Where does the word "SevenNet" show up in the records? Copy every line that has it.

Data excerpts
BEGIN
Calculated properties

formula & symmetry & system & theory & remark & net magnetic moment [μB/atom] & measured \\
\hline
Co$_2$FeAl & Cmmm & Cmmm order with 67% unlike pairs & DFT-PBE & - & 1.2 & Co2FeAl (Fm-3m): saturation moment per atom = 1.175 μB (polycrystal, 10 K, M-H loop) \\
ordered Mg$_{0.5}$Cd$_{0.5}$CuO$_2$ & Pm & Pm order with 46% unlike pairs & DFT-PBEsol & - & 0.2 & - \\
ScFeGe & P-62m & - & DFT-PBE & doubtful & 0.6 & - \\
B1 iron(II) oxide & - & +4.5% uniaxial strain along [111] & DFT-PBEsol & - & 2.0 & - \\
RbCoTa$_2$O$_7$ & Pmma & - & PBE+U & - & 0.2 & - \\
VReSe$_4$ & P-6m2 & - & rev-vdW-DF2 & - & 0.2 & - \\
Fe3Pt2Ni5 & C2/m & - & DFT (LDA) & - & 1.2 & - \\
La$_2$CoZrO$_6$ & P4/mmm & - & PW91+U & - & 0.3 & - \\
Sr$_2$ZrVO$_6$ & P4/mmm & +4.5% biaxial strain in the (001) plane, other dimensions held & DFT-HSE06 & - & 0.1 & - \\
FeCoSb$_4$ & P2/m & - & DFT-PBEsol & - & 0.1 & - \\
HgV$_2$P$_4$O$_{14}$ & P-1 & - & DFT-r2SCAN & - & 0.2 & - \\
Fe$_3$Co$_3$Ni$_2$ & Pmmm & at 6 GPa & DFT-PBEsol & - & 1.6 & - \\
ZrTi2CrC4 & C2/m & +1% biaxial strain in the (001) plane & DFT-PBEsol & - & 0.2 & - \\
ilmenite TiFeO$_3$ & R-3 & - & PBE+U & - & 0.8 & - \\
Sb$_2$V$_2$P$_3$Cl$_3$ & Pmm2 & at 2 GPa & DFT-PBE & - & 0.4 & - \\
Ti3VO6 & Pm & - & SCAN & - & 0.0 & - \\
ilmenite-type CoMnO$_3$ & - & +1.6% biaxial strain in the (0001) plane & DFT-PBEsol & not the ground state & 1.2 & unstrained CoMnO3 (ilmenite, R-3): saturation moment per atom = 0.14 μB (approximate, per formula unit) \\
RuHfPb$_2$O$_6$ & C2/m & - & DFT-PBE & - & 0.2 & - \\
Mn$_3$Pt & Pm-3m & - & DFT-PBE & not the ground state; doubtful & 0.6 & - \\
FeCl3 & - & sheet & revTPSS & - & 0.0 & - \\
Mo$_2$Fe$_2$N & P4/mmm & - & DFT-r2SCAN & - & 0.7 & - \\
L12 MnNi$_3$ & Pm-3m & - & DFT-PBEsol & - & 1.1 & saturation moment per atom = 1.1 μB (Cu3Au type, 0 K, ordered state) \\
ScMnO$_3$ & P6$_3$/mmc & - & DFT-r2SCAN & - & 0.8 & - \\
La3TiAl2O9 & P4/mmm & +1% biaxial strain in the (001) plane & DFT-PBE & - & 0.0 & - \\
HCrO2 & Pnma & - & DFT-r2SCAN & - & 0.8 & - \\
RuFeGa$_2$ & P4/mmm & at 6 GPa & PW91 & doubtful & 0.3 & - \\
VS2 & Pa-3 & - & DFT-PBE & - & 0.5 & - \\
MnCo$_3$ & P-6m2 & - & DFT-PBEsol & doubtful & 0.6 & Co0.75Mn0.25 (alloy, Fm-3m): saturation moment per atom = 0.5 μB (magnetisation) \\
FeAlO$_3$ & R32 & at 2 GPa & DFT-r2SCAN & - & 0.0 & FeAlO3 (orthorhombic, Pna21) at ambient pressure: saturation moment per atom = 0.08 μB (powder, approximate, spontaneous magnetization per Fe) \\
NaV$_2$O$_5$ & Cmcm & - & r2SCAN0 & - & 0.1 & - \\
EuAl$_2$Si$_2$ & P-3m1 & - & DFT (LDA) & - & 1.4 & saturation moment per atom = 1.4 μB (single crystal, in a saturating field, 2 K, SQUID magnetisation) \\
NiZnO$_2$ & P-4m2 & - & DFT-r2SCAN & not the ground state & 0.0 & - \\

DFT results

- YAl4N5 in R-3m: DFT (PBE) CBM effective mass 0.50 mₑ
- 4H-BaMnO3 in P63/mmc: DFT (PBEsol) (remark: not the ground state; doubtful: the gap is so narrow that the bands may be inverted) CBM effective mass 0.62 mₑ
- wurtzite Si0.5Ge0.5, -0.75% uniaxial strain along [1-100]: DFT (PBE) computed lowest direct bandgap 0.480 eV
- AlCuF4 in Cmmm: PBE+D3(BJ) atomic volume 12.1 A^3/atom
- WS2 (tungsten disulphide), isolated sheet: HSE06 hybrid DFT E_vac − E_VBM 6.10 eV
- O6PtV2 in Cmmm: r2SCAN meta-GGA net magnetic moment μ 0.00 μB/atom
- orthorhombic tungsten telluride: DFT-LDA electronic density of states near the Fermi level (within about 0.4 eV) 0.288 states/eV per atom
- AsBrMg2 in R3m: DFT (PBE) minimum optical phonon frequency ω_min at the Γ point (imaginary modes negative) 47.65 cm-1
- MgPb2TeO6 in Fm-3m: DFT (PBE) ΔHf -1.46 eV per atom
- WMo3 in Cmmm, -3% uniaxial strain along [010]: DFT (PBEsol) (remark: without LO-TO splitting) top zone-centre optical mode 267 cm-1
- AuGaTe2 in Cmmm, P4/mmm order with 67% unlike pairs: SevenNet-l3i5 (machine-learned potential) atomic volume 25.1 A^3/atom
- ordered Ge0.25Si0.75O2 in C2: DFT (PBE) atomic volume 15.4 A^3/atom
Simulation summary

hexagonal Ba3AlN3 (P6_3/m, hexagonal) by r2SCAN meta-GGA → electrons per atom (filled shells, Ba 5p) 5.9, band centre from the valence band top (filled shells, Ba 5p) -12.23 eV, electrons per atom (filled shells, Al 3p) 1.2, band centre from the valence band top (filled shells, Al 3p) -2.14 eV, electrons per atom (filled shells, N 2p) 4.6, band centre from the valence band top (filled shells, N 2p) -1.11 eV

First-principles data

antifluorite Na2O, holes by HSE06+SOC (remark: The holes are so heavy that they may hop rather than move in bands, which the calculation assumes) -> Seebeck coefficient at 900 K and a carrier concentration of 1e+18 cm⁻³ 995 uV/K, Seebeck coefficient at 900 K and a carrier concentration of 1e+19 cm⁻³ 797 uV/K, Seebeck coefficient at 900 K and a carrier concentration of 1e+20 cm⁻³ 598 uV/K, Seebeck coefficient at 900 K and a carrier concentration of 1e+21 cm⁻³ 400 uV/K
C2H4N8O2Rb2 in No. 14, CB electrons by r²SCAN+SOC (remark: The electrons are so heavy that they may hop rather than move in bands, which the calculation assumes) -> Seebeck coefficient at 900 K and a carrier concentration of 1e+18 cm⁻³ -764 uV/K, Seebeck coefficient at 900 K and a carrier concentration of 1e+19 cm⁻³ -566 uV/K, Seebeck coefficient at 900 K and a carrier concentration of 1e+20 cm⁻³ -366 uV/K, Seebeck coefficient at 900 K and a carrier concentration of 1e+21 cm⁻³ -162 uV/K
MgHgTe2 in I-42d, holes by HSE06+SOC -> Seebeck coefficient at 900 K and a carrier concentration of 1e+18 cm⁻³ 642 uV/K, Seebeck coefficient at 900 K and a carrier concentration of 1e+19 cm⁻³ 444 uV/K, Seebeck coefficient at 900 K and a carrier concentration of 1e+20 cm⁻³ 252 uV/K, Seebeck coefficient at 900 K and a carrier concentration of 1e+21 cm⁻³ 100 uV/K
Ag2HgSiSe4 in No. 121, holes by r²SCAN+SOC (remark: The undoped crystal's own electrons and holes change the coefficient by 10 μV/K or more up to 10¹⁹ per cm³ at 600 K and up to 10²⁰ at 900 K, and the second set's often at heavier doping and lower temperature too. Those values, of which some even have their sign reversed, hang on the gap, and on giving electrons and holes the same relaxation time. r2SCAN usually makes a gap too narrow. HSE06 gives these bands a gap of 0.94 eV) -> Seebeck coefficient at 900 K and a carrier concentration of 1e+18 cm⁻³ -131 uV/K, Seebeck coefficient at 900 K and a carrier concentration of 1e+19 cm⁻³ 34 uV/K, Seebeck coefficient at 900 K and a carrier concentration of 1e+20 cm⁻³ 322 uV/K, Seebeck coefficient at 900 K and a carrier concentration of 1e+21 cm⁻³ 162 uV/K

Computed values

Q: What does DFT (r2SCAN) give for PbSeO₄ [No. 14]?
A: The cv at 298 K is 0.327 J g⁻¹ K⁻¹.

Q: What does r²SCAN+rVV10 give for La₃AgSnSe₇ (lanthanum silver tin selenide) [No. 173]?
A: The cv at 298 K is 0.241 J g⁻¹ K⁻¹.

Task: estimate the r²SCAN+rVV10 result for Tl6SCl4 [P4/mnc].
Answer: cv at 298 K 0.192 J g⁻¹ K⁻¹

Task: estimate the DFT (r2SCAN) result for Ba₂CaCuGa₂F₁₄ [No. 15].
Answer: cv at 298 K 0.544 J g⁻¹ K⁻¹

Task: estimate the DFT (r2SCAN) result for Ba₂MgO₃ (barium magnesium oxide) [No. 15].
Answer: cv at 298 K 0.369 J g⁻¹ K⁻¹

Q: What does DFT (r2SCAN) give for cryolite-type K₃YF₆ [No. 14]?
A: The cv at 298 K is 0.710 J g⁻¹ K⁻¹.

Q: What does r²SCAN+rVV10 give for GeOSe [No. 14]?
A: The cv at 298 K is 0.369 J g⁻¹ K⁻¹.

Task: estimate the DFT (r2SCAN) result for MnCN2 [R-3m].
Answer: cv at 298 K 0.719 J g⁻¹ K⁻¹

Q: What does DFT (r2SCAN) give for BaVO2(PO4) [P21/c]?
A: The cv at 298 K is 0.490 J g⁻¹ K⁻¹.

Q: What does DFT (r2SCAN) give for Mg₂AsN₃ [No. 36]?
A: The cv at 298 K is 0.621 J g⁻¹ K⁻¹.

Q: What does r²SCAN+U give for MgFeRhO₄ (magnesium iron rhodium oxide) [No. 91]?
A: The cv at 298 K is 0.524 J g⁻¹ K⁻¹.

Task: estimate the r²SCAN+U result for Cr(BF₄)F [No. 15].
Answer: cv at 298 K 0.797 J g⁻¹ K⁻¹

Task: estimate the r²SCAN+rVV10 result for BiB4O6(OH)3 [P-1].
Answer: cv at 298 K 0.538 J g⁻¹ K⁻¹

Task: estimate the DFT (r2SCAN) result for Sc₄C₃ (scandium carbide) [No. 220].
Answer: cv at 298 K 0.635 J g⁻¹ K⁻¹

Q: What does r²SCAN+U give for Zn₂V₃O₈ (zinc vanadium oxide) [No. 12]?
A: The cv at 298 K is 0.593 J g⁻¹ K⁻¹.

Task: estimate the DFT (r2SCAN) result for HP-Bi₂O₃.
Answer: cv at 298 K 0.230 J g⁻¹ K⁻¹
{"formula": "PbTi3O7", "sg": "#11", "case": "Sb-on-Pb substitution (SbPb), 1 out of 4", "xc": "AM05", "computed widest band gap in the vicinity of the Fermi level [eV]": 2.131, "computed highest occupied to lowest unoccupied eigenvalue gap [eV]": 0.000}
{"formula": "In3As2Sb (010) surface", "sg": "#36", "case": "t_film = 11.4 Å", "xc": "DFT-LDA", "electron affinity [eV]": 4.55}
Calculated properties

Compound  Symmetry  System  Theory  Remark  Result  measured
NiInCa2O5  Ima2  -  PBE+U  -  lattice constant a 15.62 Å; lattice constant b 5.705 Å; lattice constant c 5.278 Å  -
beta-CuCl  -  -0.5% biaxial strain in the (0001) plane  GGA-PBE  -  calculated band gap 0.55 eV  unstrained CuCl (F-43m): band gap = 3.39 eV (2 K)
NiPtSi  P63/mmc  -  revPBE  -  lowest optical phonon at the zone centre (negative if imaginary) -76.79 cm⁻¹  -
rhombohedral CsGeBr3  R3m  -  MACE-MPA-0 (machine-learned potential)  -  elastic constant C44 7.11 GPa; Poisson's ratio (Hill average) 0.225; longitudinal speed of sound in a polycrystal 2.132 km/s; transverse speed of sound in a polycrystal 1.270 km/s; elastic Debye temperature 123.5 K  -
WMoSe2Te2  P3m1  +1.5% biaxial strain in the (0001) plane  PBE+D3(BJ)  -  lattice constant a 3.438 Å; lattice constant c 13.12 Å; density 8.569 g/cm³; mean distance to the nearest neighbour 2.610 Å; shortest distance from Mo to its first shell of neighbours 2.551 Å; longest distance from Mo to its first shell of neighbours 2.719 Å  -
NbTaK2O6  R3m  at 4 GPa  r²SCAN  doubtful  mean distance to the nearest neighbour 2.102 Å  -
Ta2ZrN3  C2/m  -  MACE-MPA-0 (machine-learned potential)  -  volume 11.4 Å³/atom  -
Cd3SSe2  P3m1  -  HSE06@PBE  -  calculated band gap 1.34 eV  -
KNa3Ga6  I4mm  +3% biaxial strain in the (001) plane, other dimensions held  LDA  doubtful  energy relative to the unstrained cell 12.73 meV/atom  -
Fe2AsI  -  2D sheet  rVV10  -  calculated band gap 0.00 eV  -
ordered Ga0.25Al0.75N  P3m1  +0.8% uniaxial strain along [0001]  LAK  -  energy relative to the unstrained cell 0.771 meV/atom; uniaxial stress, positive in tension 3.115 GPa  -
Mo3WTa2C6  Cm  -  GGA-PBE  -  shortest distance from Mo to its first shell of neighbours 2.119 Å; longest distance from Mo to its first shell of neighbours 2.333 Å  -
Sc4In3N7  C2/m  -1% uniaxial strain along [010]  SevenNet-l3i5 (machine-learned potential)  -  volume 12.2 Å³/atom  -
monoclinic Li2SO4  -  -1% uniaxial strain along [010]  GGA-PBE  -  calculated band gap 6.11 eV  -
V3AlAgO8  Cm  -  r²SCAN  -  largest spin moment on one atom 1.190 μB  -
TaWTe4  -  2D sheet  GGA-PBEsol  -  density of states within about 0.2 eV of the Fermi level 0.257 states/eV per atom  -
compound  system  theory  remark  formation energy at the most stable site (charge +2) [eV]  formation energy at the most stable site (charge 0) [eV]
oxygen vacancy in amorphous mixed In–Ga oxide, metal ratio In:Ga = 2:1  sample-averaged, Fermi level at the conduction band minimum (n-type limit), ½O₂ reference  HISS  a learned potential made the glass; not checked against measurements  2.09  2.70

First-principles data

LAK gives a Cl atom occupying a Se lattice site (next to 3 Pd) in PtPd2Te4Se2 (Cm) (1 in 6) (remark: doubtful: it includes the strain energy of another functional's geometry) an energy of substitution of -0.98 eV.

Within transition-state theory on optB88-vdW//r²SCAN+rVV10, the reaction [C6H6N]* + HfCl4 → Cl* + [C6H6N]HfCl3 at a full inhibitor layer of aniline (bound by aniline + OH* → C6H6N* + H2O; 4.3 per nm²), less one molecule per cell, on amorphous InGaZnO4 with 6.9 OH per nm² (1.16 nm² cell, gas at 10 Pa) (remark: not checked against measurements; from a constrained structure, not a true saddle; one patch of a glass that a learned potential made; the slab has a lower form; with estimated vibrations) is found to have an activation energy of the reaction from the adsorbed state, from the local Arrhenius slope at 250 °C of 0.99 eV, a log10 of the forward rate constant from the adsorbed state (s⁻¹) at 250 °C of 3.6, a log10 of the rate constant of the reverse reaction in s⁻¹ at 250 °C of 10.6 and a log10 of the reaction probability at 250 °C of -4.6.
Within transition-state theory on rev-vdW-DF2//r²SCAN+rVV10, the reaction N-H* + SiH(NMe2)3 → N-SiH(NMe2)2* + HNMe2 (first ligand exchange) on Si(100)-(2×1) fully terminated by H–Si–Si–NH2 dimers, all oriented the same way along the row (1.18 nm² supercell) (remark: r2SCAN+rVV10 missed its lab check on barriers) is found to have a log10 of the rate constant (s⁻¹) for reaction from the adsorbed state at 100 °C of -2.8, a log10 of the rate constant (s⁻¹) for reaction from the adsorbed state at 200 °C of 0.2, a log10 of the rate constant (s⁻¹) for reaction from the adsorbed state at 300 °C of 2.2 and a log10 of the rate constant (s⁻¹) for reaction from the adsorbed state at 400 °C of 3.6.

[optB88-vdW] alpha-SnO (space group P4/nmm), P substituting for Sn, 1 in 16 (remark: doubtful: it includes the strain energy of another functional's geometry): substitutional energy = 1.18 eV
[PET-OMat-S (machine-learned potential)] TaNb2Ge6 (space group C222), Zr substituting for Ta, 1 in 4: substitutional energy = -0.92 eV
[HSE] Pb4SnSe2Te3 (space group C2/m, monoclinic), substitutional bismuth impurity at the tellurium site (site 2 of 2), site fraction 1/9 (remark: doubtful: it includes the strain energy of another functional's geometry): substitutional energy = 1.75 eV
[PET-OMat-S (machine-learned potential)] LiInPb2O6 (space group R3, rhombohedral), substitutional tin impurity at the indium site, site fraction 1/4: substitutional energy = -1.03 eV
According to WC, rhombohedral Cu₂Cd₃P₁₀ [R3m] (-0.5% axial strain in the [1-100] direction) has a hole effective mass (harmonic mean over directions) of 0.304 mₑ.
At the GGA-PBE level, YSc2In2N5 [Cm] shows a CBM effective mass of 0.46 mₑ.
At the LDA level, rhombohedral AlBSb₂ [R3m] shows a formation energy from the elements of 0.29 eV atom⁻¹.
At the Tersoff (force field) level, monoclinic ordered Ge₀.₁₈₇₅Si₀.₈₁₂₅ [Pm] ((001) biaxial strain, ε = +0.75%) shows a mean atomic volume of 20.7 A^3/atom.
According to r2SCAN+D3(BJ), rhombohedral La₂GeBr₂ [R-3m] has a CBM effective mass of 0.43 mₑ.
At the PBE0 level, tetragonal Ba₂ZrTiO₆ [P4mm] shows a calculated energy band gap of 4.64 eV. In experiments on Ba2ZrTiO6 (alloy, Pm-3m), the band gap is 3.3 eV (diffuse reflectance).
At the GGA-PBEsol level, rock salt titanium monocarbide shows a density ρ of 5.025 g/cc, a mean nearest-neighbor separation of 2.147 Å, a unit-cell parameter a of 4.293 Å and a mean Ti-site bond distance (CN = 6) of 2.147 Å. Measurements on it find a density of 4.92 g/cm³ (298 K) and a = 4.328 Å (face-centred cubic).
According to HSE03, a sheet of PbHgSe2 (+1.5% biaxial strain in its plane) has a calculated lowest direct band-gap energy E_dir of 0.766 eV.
END
◆ The completed task
- AuGaTe2 in Cmmm, P4/mmm order with 67% unlike pairs: SevenNet-l3i5 (machine-learned potential) atomic volume 25.1 A^3/atom
Sc4In3N7  C2/m  -1% uniaxial strain along [010]  SevenNet-l3i5 (machine-learned potential)  -  volume 12.2 Å³/atom  -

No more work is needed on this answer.